In response to the layoffs, the three major union federations in Puerto Rico—the General Union of Workers, the Federation of Workers and the Coalition All Puerto Rico—have called a general strike for October 15, two weeks before the bulk of the mass layoffs are to take effect. While a similar call for a one-day strike was issued in the midst of the government shutdown in 2006, the bureaucracy called it off.

Since the layoff announcement, there have been continuous marches and demonstrations on the island.

The latest protest was staged Saturday night at a performance of the Symphonic Orchestra of Puerto Rico, where hundreds of students and workers marched against the layoffs and also over reports that Governor Fortuño had ordered that hundreds of tickets be bought up and given to his closest aides and supporters in a bid to prevent protesters from joining the audience as he attended the performance. Art students from the University of Puerto Rico said that they had been refused when they sought to buy tickets. In the end, Fortuño stayed away.

The governor has responded with violence and fear against the protests. Shock troops from the Tactical Operations Unit have been deployed repeatedly at demonstrations, in several cases violently attacking protesters.
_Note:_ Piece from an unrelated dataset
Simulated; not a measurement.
{"formula": "Hf2NiZn", "space_group": "P4/mmm", "property": "plasma frequency and Fermi velocity", "method": {"name": "r²SCAN", "program": "The DFT code and BoltzTraP2 26.3.1", "known_error": "In our tests on 28 metals, its plasma frequencies missed the measured ones by 13% in the median and were mostly too high, most of all in the magnets Fe and FeSn, at 1.7 and 2.6 times the measured."}, "notes": ["BoltzTraP2 interpolated the bands from 924 irreducible k-points. The sums over the Fermi surface are at 300 K, without spin–orbit coupling. The plasma frequency is Drude's, unscreened. All electrons are taken to have one mean free path λ, which isn't calculated. Correlations that make electrons heavier are left out.", "These are the figures of the magnetic order that is given, and can change much with that order."], "caution": "The crystal's structure or ground state is in some doubt; see the notes after the results.", "values": {"plasma_frequency_eV": 3.35, "rms_fermi_velocity_1e5_m_per_s": 3.24, "resistivity_times_mean_free_path_1e-16_ohm_m2": 15.6, "lowest_plasma_frequency_eV": 2.41, "highest_plasma_frequency_eV": 3.73, "resistivity_times_mean_free_path_along_best_axis_1e-16_ohm_m2": 12.5, "resistivity_times_mean_free_path_along_worst_axis_1e-16_ohm_m2": 31.0}, "structure": {"cell": {"a": 3.228, "c": 6.432}, "sites": [["Hf", "2g", 0, 0, 0.2387], ["Ni", "1c", 0.5, 0.5, 0], ["Zn", "1d", 0.5, 0.5, 0.5]], "relaxed_in": "r²SCAN", "starting_structure": "a calculated one from the Alexandria database"}, "ground_state": {"method": "r²SCAN", "program": "dft", "energy_above_hull_meV_per_atom": 90, "magnetic_order": "antiferromagnetic"}, "notes_on_the_results": {"notes": ["The plasma frequency is 3.73 eV in the ab plane and 2.41 along c, with a root mean square of 3.35. On their own k-mesh, these sums have 0.68 states per eV and atom at the Fermi level.", "The resistivity times λ is 12.5 × 10⁻¹⁶ Ω m² in the ab plane and 31.0 along c, with a harmonic mean of 15.6.", "The remaining notes are on the crystal's structure and ground state.", "DFT often gives a metal weak moments that the real one lacks, so this one's may not be real."]}, "run_times": {"this_property": ["r²SCAN single point with band energies, 8 runs (8 atoms, 1,734 k-points, spin-polarised): from 23 s (bands at 72 k-points) to 41 s (bands at 320 k-points) on 16 vCPUs, summing to 4.5 min.", "BoltzTraP2, band interpolation and Boltzmann transport, 4 runs (8 atoms, 14 bands): from 5 s (72 irreducible k-points) to 11 s (924 irreducible k-points) on 4 vCPUs (Intel Xeon), summing to 28 s.", "Together these used 75 vCPU-minutes."]}}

When he attended a ceremony in the eastern port of Fajardo, announcing a new contract for boat repairs that would supposedly create jobs, a member of the audience threw a rotten egg at the governor. Roberto Garcia, a former employee of the Roosevelt Roads Naval Base and a father of five, threw the egg, yelling, “Charlatan…hypocrite, how dare you talk about jobs when you’re taking work away from everybody?”

Garcia was immediately arrested and charged with attempted aggression and resisting arrest.

Fortuño, apparently shaken, refused to speak to the media after the incident, telling reporters, “You have abandoned me.”

Earlier in the week, students at the University of Puerto Rico in Rio Piedras carried out a 24-hour strike against the layoffs, joining with university workers and professors in a protest march.

The agency facing the deepest cuts is the Puerto Rican Department of Education, where 7,249 workers are to lose their jobs, and a large number of school programs face elimination.

“The government is wrong,” Aida Diaz, president of the Puerto Rican Teachers Association, told the Puerto Rican daily El Nuevo Dia. “This is the biggest injustice that can be done against working people by a group of people who have never experienced poverty.”

El Nuevo Dia reported Sunday that one program on the chopping block was the Administraton for Agricultural Services and Development, which bought produce from local farmers for school lunch programs. “After October, students in the education system will no longer receive on their menus fruit, fresh vegetables…and other agricultural products made in local plants.” The article was headlined, “Canned food to be served to students.”